» **What to work on**: Of the entries below, return exactly those lines that fall between the one containing "Task: estimate the DFT-r2SCAN result for C13H12N2O3" and the one containing "Answer: bulk modulus 64 GPa", the two end lines included.

(Stored data)
DFT results

Task: estimate the DFT-r2SCAN result for monoclinic Ag1 Cl6 Na5 in No. 12.
Answer: distance to the next valence band 0.01 eV

Task: estimate the r2SCAN+U shifted to the HSE06 gap result for KBe2VF8 in R-3.
Answer: onset of direct absorption at 1 per μm 6.02 eV, theoretical onset above band gap 2.20 eV, onset of direct absorption at 10 per μm 7.41 eV, direct absorption at 589 nm 0.00 per μm and efficiency of an ideal solar cell 0.5 μm thick by direct absorption 0.0 %

Task: estimate the r2SCAN+rVV10 result for the 121Sb Mössbauer resonance in tetragonal Ba1 In2 Sb1 in No. 99.
Answer: isomer shift against InSb (Sb) 0.04 mm/s, quadrupole coupling (Sb) -1.97 mm/s, field gradient Vzz (Sb) 4.50 ×10²¹ V/m² and field gradient's asymmetry (Sb) 0.00

Q: What does r2SCAN+rVV10 give for tetragonal Ba5 P2 Sb1 in No. 140?
A: The bulk modulus is 30 GPa.

Q: What does DFT-r2SCAN give for tetragonal Mn4 Ni15 Si1 in No. 123?
A: The resistivity times mean free path along worst axis is 19.8 ×10⁻¹⁶ Ω m² and the spin polarisation of current is 52 %.

Task: estimate the DFT-r2SCAN result for Ba2MgPd4Sn3 in P-4m2.
Answer: electrons per atom (filled shells, Sn 5p) 3.1 and band centre from the Fermi level (filled shells, Sn 5p) -2.48 eV

Task: estimate the DFT-r2SCAN result for monoclinic C1 Fe1 Ge1 Mn2 in No. 12.
Answer: resistivity times mean free path along worst axis 22.7 ×10⁻¹⁶ Ω m²

Task: estimate the DFT-HSE06 result for orthorhombic ordered HfSe1.5S0.5 in No. 31.
Answer: theoretical band gap 1.28 eV
As measured, HfSe1.5S0.5 (alloy, P-3m1) has a band gap of 1.35 eV (300 K, optical absorption edge).

Q: What does DFT-r2SCAN give for monoclinic Bi1 Ge1 Sc4 Se2 in No. 10?
A: The mean Bader basin volume (Sc) is 11.9 Å³, the mean Bader basin volume (Ge) is 32.1 Å³, the mean Bader basin volume (Bi) is 36.8 Å³ and the mean Bader basin volume (Se) is 31.2 Å³.

Task: estimate the r2SCAN+U+rVV10 shifted to the HSE06 gap result for triclinic Cl8 Ge2 K1 V1 in No. 2.
Answer: refractive index at long wavelengths 1.95, electronic permittivity 3.82, refractive index at 589 nm 2.04, birefringence at long wavelengths 0.098, birefringence at 589 nm 0.170 and onset of direct absorption at 1 per μm 2.59 eV

Q: What does DFT-r2SCAN give for orthorhombic Ge1 Nd1 Rh1 in No. 62?
A: The volume is 19.9 Å³ per atom.

Q: What does DFT-r2SCAN give for orthorhombic Ga1 Mg1 Sr3 in No. 63?
A: The absorption of a small sphere in water (400 to 700 nm) is 39 μm²/μm³ and the absorption of a small sphere in water (700 to 1350 nm) is 6.6 μm²/μm³.

Q: What does r2SCAN+rVV10 give for KPrGeSe4 in P21?
A: The mean Bader charge (K) is 0.84 e, the mean Bader charge (Pr) is 1.91 e, the mean Bader charge (Ge) is 1.01 e and the mean Bader charge (Se) is -0.94 e.

Task: estimate the r2SCAN shifted to the HSE06 gap result for tetragonal Ge1 Hf1 O4 in No. 141.
Answer: onset of direct absorption at 1 per μm 6.45 eV, theoretical onset above band gap 0.19 eV, onset of direct absorption at 10 per μm 7.19 eV, direct absorption at 589 nm 0.00 per μm and efficiency of an ideal solar cell 0.5 μm thick by direct absorption 0.0 %

Task: estimate the DFT-r2SCAN result for BaPtO3 in C2/m.
Answer: mean electron mass 1.30 electron masses

Q: What does r2SCAN shifted to the HSE06 gap give for B1 InN?
A: The direct absorption at 589 nm is 4.0 per μm and the efficiency of an ideal solar cell 0.5 μm thick by direct absorption is 10.8 %.

Task: estimate the DFT-r2SCAN result for tetragonal N3 V4 in No. 139.
Answer: Curie Weiss temperature 8.1 K

Q: What does DFT-HSE06 give for rhombohedral Ag1 Bi1 P2 Se6 in No. 148?
A: The theoretical least direct gap is 2.06 eV, the theoretical band gap with spin-orbit coupling is 1.59 eV and the theoretical least direct gap with spin-orbit coupling is 1.59 eV.
Measurements on it find a smallest direct gap of 1.67 eV (at 20 K, by thermoreflectance, on a thin flake) and a band gap of 1.4 eV (powder, 295 K, diffuse reflectance).

Task: estimate the DFT-r2SCAN result for monoclinic Au1 F6 Na2 in No. 14.
Answer: net moment 0.11 μB per atom

Q: What does DFT-r2SCAN give for tetragonal La2 Mn1 Rh4 Sb3 in No. 115?
A: The nearest neighbours (Rh–Sb) is 2.58 Å, the nearest neighbours (Mn–Rh) is 2.59 Å and the nearest neighbours (La–Sb) is 3.38 Å.

Q: What does DFT-r2SCAN give for orthorhombic Cr1 Ge1 Ti1 in No. 62?
A: The shear modulus is 79.8 GPa, the Young's modulus is 195 GPa, the Poisson ratio is 0.22, the density is 6.29 g/cm³, the hydrostatic bulk modulus is 114 GPa and the universal anisotropy index is 0.67.

Q: What does DFT-r2SCAN give for monoclinic Ag3 F6 I2 Sn1 in No. 12?
A: The magnetisation is 0.029 T and the spin polarisation at Fermi level is -45 %.

Task: estimate the DFT-HSE06 result for tetragonal Fe1 Pd5 S1 in No. 123.
Answer: theoretical band gap 0.00 eV

Task: estimate the DFT-r2SCAN result for the 99Ru Mössbauer resonance in tetragonal Rh1 Ru1 Sc1 Si2 in No. 119.
Answer: isomer shift against Ru metal (Ru) -0.28 mm/s, quadrupole coupling (Ru) 0.20 mm/s, field gradient Vzz (Ru) 2.60 ×10²¹ V/m² and field gradient's asymmetry (Ru) 0.00

Q: What does DFT-r2SCAN give for Ca3Pt2In in Immm?
A: The theoretical band gap is 0.00 eV.

Q: What does DFT-r2SCAN give for Ca4Bi2O9 in P21/c?
A: The hole mass (along a) is 2.8 m_e and the hole mass (along b) is 5.5 m_e.

Task: estimate the r2SCAN+rVV10 result for monoclinic Cr1 Sb1 Te4 in No. 12.
Answer: bulk modulus 40 GPa

Q: What does DFT-r2SCAN give for SrSn(AsO4)2 in C2/m?
A: The volume is 14.3 Å³ per atom.

Task: estimate the DFT-r2SCAN result for C13H12N2O3 in P-1.
Answer: r2SCAN gap without the coupling 3.17 eV

Task: estimate the r2SCAN+rVV10 result for trigonal F1 Ir1 S1 in No. 156.
Answer: bulk modulus 64 GPa

Task: estimate the DFT-r2SCAN result for La2Rh2Al3 in C2/m.
Answer: mean Bader basin volume (La) 23.5 Å³, mean Bader basin volume (Rh) 29.7 Å³ and mean Bader basin volume (Al) 13.3 Å³

Task: estimate the DFT-r2SCAN result for hexagonal Hf1 Ni9 Sc2 in No. 194.
Answer: nearest neighbours (Ni–Ni) 2.36 Å, nearest neighbours (Sc–Ni) 2.71 Å and nearest neighbours (Hf–Ni) 2.74 Å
Task: estimate the ωB97M-V//ωB97X-D3(BJ) result for the gas-phase dissociative ionization e⁻ + nHexNH2 → CH3CH2CH2CH2CH2CH2 + NH2⁺ + 2 e⁻ (parent molecule: hexylamine).
Answer: thermochemical threshold energy at 0 K 14.74 eV

Q: What does HSE06 on r²SCAN geometries give for a Ga atom (bonded to 5 O at 1.89 to 2.08 Å) in a-In–Ga–Zn–O with cation ratio In:Ga:Zn = 2:1:2 (defect-free, quenched sample 2) (remark: such values missed their lab check; a learned potential made the glass)?
A: The quadrupole coupling C_Q of ⁷¹Ga is 14.1 MHz.

Task: estimate the LDA result for wurtzite ZnS (stress-free) (remark: not checked against measurements).
Answer: static permittivity perpendicular to c (at fixed strain) 8.48, static permittivity along c (at fixed strain) 8.99, optical permittivity perpendicular to c 6.08 and optical permittivity along c 6.21

Q: What does LDA on r²SCAN+rVV10 geometries give for a free-standing (112) film of 8 cation layers cut from tetragonal (P42/nmc) ZrO2 (indexed on a 3.6 × 3.6 × 5.2 Å cell, bare) (remark: not checked against measurements; it may have no barrier to the lower form; only metastable)?
A: The surface energy (mean of both faces) is 1.80 J/m2, the energy relative to the bulk monoclinic (P21/c) phase is 573.3 meV per cation and the magnitude of the difference between its faces' vacuum levels is 0.02 eV.

Q: What does HSE06 on r²SCAN geometries give for InP (F-43m) with 6.25% of the In atoms replaced by C (1.2×10²¹ cm⁻³) (periodic array of neutral dopants, at the undoped r2SCAN+rVV10 lattice, site symmetry 3m, no spin-orbit coupling) (remark: not checked against measurements; another form is close in energy, and other methods may prefer it)?
A: The shift on doping of the lowest level into which the conduction band edge splits (minority spin) is -0.369 eV, the spectral weight of the lowest level into which the conduction band edge splits (minority spin) is 61 %, the shift on doping of the second-lowest level into which the conduction band edge splits (minority spin) is 0.121 eV, the spectral weight of the second-lowest level into which the conduction band edge splits (minority spin) is 13 %, the shift on doping of the third-lowest level into which the conduction band edge splits (minority spin) is 1.315 eV and the spectral weight of the third-lowest level into which the conduction band edge splits (minority spin) is 11 %.

Q: What does B2GP-PLYP-D3(BJ)//ωB97X-D3(BJ) give for the dissociative attachment process e + FeI(CO)₄ → I⁻ + Fe(CO)₄ in the gas phase (remark: not checked against measurements; a ground state's spin is unsure; spin-contaminated)?
A: The thermochemical threshold energy at 0 K is -0.55 eV.

Q: What does LAK on r²SCAN geometries give for a Zn atom (bonded to 4 O; 2.55 Å from the defect) at an O vacancy holding two H (charge +2; as one H on metal and a hydroxyl; the missing O was bonded to 1 Ga and 2 Zn; nearest metals Ga at 1.8 Å, Zn at 1.9 Å, Zn at 2.9 Å, Ga at 3.3 Å and Zn at 3.4 Å) in a-In–Ga–Zn–O with cation ratio In:Ga:Zn = 1:1:4 (remark: such values missed their lab check; a learned potential made the glass; the sign means little, as η is near 1)?
A: The quadrupole coupling C_Q of ⁶⁷Zn is -17.7 MHz.

Task: estimate the ωB97M-V//ωB97X-D3(BJ) result for the gas-phase dissociative ionization e⁻ + BMe2(NCO) → BMe2⁺ + NCO + 2 e⁻ (remark: not checked against measurements).
Answer: thermochemical threshold energy at 0 K 11.76 eV

Q: What does HSE06 give for tantalum at an interstitial site in 4H-SiC (remark: a lower state may be missing; this method missed its lab check)?
A: The lowest stable charge is -1 e.

Task: estimate the r2SCAN result for an O atom (bonded to 2 In, 1 Ga and 1 Zn; 2.81 Å from the defect) at an O vacancy (charge +2; the missing O was bonded to 1 In, 1 Ga and 1 Zn; nearest metals Zn at 2.0 Å, In at 2.3 Å, Ga at 2.5 Å, Zn at 3.1 Å and In at 3.3 Å) in a-InGaZnO₄ obtained at a quenching rate of 270 K ps⁻¹ (remark: not checked against measurements; a learned potential made the glass; without the cell's charged background, about 0.2 eV higher per unit of positive charge; with the core hole its sign may differ).
Answer: initial-state O 1s binding-energy shift (relative to its element's mean in the defect-free film) 0.55 eV and initial-state O 1s binding-energy shift (relative to the same atom without the defect) 0.29 eV

Task: estimate the rev-vdW-DF2 with spin-orbit coupling result for a vdW heterojunction of 1L SnSe₂ on 1L GaSe with antiparallel AbbA-BaC stacking order (sites lettered from the bottom, anions in capitals, strained to a common lattice) (remark: not checked against measurements).
Answer: valence band maximum relative to the vacuum above (at 0.21 of the way from Γ to K) -5.896 eV, share of the valence band maximum on layer 1 from the bottom 78 %, share of the valence band maximum on layer 2 from the bottom 22 %, conduction band minimum relative to the vacuum above (at M) -5.449 eV, share of the conduction band minimum on layer 1 from the bottom 4 % and share of the conduction band minimum on layer 2 from the bottom 96 %

Q: What does r²SCAN with HSE06 band edges give for argon at an interstitial site in ferroelectric orthorhombic HfO₂ (remark: the carriers may be the host's own; a lower state may be missing; a charge may not be stable; the host's gap may be too narrow; the carriers probably lie mostly on the host's atoms)?
A: The transition level above valence band (0/-1) is 4.99 eV, the transition level below conduction band (0/-1) is 1.10 eV, the transition level above valence band (-1/-2) is 5.02 eV and the transition level below conduction band (-1/-2) is 1.06 eV.

Q: What does ωB97M-V/SMD//B3LYP-D4 give for the third transition state in the aqueous cleavage of the Hf-N bond of Hf(NH2)3-NHHf(NH2)3 (a cluster model of a nitrogen-rich nitride of Hf) by H2O2 (keeping its O-O bond) (3 further explicit waters, etchant at 1 mol/L, a path on which the metal first binds the new group; at this point: Hf-N breaks)?
A: The Hf-N Wiberg bond order (bond to the leaving group) is 0.08, the intrinsic atomic orbital charge on the central Hf is 1.60 e and the intrinsic atomic orbital charge on the leaving N is -0.99 e.

Task: estimate the r2SCAN result for Sb substituting for Si at the coincidence interface of tetragonal MoSi2(110) with Si-terminated 3C-SiC(111) (substituting on the most compressed Si site, one solute atom per 0.71 nm², matched at 4:9 surface cells, rotated by 0.1°, SiC strained by -2% and -2.3%) (remark: not checked against measurements; an idealized interface, with no sites tried inside the SiC).
Answer: segregation energy from a substitutional site in bulk MoSi2 (negative if bound) -0.13 eV

Task: estimate the scalar-relativistic PBE0 result for a free pair of neutral fluorine and gallium atoms (lowest electronic state found, head-on collision, by centre-of-mass energy) (remark: not checked against measurements).
Answer: distance of closest approach (at 1 eV) 1.298 Å, distance of closest approach (at 3 eV) 1.259 Å, distance of closest approach (at 10 eV) 1.166 Å, distance of closest approach (at 30 eV) 1.025 Å, distance of closest approach (at 100 eV) 0.821 Å and distance of closest approach (at 300 eV) 0.604 Å

Task: estimate the r²SCAN+rVV10 result for a free-standing (11-20) film of 11 cation layers cut from wurtzite (P63mc) ZnO (bare) (remark: not checked against measurements).
Answer: surface energy (mean of both faces) 1.35 J/m2, energy relative to the bulk wurtzite (P63mc) phase 222.9 meV per cation and magnitude of the difference between its faces' vacuum levels 0.00 eV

» **Written solution**:
Task: estimate the DFT-r2SCAN result for C13H12N2O3 in P-1.
Answer: r2SCAN gap without the coupling 3.17 eV

Task: estimate the r2SCAN+rVV10 result for trigonal F1 Ir1 S1 in No. 156.
Answer: bulk modulus 64 GPa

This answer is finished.